The party comprised ex-President Taft, President Lowell of Harvard; Dr. Henry van Dyke of Princeton; Dr. Elmer R. Brown, Dean of the Yale Divinity School; George Grafton Wilson, Professor of International Law at Harvard; Edward A. Filene, of Boston; and Mrs. Philip North Moore, of St. Louis, president of the National Council of Women. The three weeks, passed in a tour of the country with such able and delightful people, was thoroughly enjoyed.

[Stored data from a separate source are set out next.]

- reaction 4/3 RuOF4(g) + 2/3 Si2H6(g) → Ru(s) + 1/3 RuO4(g) + 4/3 SiF4(g) + 2 H2(g): ωB97M-V with measured sublimation enthalpies (remark: this method missed its lab check) reaction enthalpy at 298 K -12.83 eV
Simulation summary

r²SCAN predicts that Ni5InTe2 in I4/mmm, No. 139 (remark: the magnetic order is undecided) has a net magnetization of 0.00 Bohr magnetons per atom.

1. TiNbAl₆ [C2/m, No. 12], (010)-oriented surface, t_film = 9.5 Å: GGA-PBEsol work function Φ 4.41 eV
2. SrMg₂PtGa [I4mm, No. 107]: MVS N(E) within ~0.2 eV of E_F 0.518 states/eV per atom
3. LaSO [Cmce, No. 64]: SevenNet-l3i5 (machine-learned potential) volume per atom 19.7 Å3/atom [experiment: volume 19.43 Å³/atom (diffraction)]
4. Rh₂Co₃Ni [P3m1, No. 156], (11-20)-oriented surface, t_film = 6.4 Å: r2SCAN meta-GGA (remark: doubtful: it includes the strain energy of another functional's geometry) surface energy σ 2.33 J/m2
5. AgZnCdGaTe₄ [Pm, No. 6]: PET-MAD-S 1.6 (machine-learned potential) formation energy per atom -0.41 eV per atom
6. RbCuO₂ [Cmcm, No. 63], (100)-oriented surface, t_film = 7.3 Å: HISS theoretical E_gap 3.11 eV
7. rutile MgF2 [P42/mnm], O substituting for F, under -1% of biaxial strain in the (001) plane, 1 in 16: DFT-LDA total spin moment m_s of the cell 1 μ_B, highest spin magnetic moment among all atomic sites 0.850 μ_B
8. SrCa₄Ag₂ [P2₁/m, No. 11], (001)-oriented surface, t_film = 8.2 Å: MS0 theoretical E_gap 0.00 eV
9. niobium monosulfide (NbS) [P-3m1, No. 164], Bi_Nb defect, 1 of 18 replaced: WC N(E) within ~0.4 eV of E_F 0.620 states/eV per atom
10. TiWMoAl [F-43m, No. 216], (110)-oriented surface, t_film = 6.6 Å: r²SCAN+SOC surface energy σ 2.37 J/m2
11. CoPt₂Ni₃ [Cm, No. 8], (010)-oriented surface, t_film = 3.9 Å: r2SCAN meta-GGA magnetic moment per atom 1.00 μ_B/atom
12. Ra₂CaPtO₆ [Fm-3m, No. 225], neutral Oᵢ defect, 40-atom supercell, referenced to the pure elements: DFT-LDA (remark: doubtful: it includes the strain energy of another functional's geometry) ΔE_f 2.13 eV
13. HfFeNiSi₂ [I-4m2, No. 119]: r2SCAN meta-GGA lattice parameter a 3.712 Å, lattice parameter c 9.624 Å
14. BaMnRhP₂ [F222, No. 22]: PBEsol+DMFT largest persistent d-electron local moment in the paramagnet 0.603 μ_B, maximum equal-time d-shell moment 2.064 μ_B, quasiparticle mass enhancement 1.477
15. Zr3Ti3Ge2P [P-62m]: GGA-PBEsol N(E) within ~0.4 eV of E_F 0.498 states/eV per atom
16. Ta₃In [Pm-3n, No. 223], neutral In_Ta defect, 32-atom supercell, Ta-rich conditions: r²SCAN+SOC ΔE_f -0.29 eV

On this journey, my acquaintance with Mr. Taft was transformed into a genuine friendship. On the first day out, it was “Mr. Morgenthau”; on the second, “Henry Morgenthau”; and on the third it became, and has since remained, “Henry.” He was a most delightful travelling companion and fellow-worker, good-humoured under all circumstances, uncomplaining under the heaviest tasks, the soul of friendliness and consideration: “To know him was to love him.” One day, as we were sitting in his compartment, discussing some details of the trip, he broke into one of his characteristic little chuckles:
“Here you have been opposing me politically all these years,” he said, “and now we’re together on the same platform for the good of the whole world. Doesn’t public service make strange compartment companions?”
Our trip was filled with hard work, exhausting hours, and not a few discomforts, but it brought us many moments of inspiration and some of amusement. Of the latter, one stands clear in my memory. We were standing unobserved at the railroad station of a small town in the Dakotas, when President Lowell thought we ought to do something “to get our blood in circulation” and challenged me to a foot race on the station platform.
“I’ll take a handicap—I’ll run backwards.”
His challenge was accepted, and he won the race. Then he confessed that running backwards was one of his accomplishments from undergraduate days.
The outstanding moments of the trip were those which immediately followed our receipt of the first draft of the League Covenant. We were steaming through Utah, when it was handed aboard. At once it was given the stenographers for manifolding, and none of us is likely to forget the impatience with which each awaited his copy, the eagerness with which each took it to his own compartment for study.
That evening President Lowell, Dr. Van Dyke, and myself were called to Mr. Taft’s compartment. He sat there, his face all aglow with satisfaction. He put his hand on his copy of the Covenant, which was lying on the table, and said:
“I am delighted to find it has teeth in it.”